This archived content originally appeared at Freebanking.org, the predecessor site to Alt-M.org, and does not carry the sponsorship of the Cato Institute.

A lot of data, and good-bye

Readers interested in monetary data should see a book-length working paper, just issued, called Currency Board Financial Statements, that I prepared with Nicholas Krus. It is the further fruit of the Digital Archive on Currency Boards, which Nick played the largest part in gathering. Spreadsheets that accompany the paper give annual balance sheet data and sometimes more frequent statistics of currency in circulation. As I said in a previous post, free banking needs something like it (and I am working on the archive part, although others will have to photograph the source documents and digitize the data). The data on currency boards will be useful to anyone interested in the economic history of the many countries concerned before they established central banks, which in many cases has only been during my lifetime. Be warned that working paper is a kind of catalog of cases and is not intended to be read from front to back. It is a first version; we expect to obtain and post more data over the next year or so.

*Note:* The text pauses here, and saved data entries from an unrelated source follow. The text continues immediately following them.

Compound & Space group & Case & Functional & Result \\
\hline
Ta4CoN2 & Cmcm, no. 63 & (010)-oriented surface & r2SCAN & WF 3.72 eV \\
CaFeScO4 & Pmc2_1, no. 26 & - & r2SCAN+U & site magnetic moment (max.) 3.98 μB; spontaneous magnetization 0.00 T; energy advantage of parallel spin alignment over the best alternative arrangement -83 meV per magnetic atom \\
Cs10CrAs14O4I2 & P1 & - & r2SCAN & r2SCAN electronic dielectric constant 4.24 \\
Ga2RuO5 & Pc & - & r2SCAN & calculated band gap 0.11 eV \\
Ba2MoO4 & I4/mmm, no. 139 & - & PBEsol+DMFT at 600 K, paramagnetic & m*/m_DFT from DMFT 2.39; Sommerfeld constant per formula unit calculated within DMFT 18.5 mJ/(mol K²); maximum root-mean-square z component of the instantaneous local moment in DMFT 1.95 μB; maximum single-axis long-lived local moment of the paramagnetic phase from DMFT 1.12 μB; DMFT band gap in the paramagnetic phase 0.0 eV \\
Zr6SnSi2 & I4/mcm, no. 140 & - & r2SCAN & magnetization M 0.00 μB/atom \\
Fr2SrCdAt6 & P-3m1, no. 164 & - & HSE06 & calculated direct gap Eg^dir 2.31 eV \\
Sr2LaCoO5 & Fmmm, no. 69 & - & r2SCAN+U & heat of formation -2.75 eV per atom \\
Hf4Mn3Co2Ga3 & C2/m, no. 12 & - & r2SCAN & volume 15.5 Å^3/atom \\
BaCuFeO3 & P4/nmm, no. 129 & - & r2SCAN+U & site magnetic moment (max.) 3.72 μB; spontaneous magnetization 0.00 T; energy advantage of parallel spin alignment over the best alternative arrangement -144 meV per magnetic atom \\
Ba3Zn3N4 & Pmmm, no. 47 & - & r2SCAN & volume 20.2 Å^3/atom \\
GaHfSbO6 & P321, no. 150 & - & r2SCAN+rVV10 & volumetric mass density 7.81 g/cc; energy relative to competing phases 52 meV/atom; cohesive energy Ec 5.77 eV per atom \\
CaBe(CO3)2 & C2, no. 5 & (11-1)-oriented surface & r2SCAN & γ_surf 0.73 J/m2 \\
Yb2MnFeO6 & P2_1/c, no. 14 & - & r2SCAN & volumetric mass density 8.47 g/cc; energy relative to competing phases -1 meV/atom; cohesive energy Ec 5.62 eV per atom \\
EuPtTiTe5 & P21/m & - & r2SCAN & volumetric mass density 7.20 g/cc; energy relative to competing phases 84 meV/atom; cohesive energy Ec 3.87 eV per atom; Fermi-level density of states 0.22 per eV per atom \\
Ho3Fe11B4 & P6/mmm, no. 191 & - & r2SCAN & heat of formation -0.22 eV per atom \\
V3CS2 & P6_3/mmc, no. 194 & - & r2SCAN & shear modulus G 97 GPa; elastic modulus 235 GPa \\
ZrNbFe2Co2AlSn & P-4m2, no. 115 & (211)-oriented surface & r2SCAN+rVV10 & γ_surf 2.49 J/m2 \\
Sr2CuNiCoFeN4 & Pccm & - & r2SCAN & site magnetic moment (max.) 2.93 μB; spontaneous magnetization 0.00 T; magnitude of the spin polarization at the Fermi level 0.00 %; energy advantage of parallel spin alignment over the best alternative arrangement -229 meV per magnetic atom \\
Al2W3N6 & P6322 & - & r2SCAN & magnetization M 0.00 μB/atom \\
Cu5FeO4 & C2, no. 5 & - & HSE06 & site magnetic moment (max.) 3.68 μB; spontaneous magnetization 0.00 T; energy advantage of parallel spin alignment over the best alternative arrangement -266 meV per magnetic atom \\
CsPt2Al & I-42d, no. 122 & - & HSE06 & calculated direct gap Eg^dir 0.67 eV; calculated SOC-corrected band gap 0.40 eV \\
FeV2O4 & Fd-3m, no. 227 & - & r2SCAN+U+rVV10 & bulk modulus 188 GPa \\
TeO3 & R-3c & - & SCAN & magnetization M 0.00 μB/atom \\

The working paper is a preliminary project for the last book I ever intend to write on currency boards, with Steve Hanke and Nick Krus as my coauthors. We are trying to make our work definitive since we don't think anybody after will be quite as concerned to get the data as we are. Because of the work involved with the book, which will not be finished until at least 2016, and forthcoming changes to the Free Banking blog, this will be my last post. I approve of the forthcoming changes, but some of them will make this blog a less suitable place for me to express opinions. I will continue to post items on monetary history or data occasionally at the blog of the Center for Financial Stability, where I edit the Historical Financial Statistics data set. In 2015 Historical Financial Statistics will expand to  incorporate the data from my working paper and much else, and I welcome potential contributions of monetary data of free banking systems, or other economic statistics, from readers of the Free Banking blog.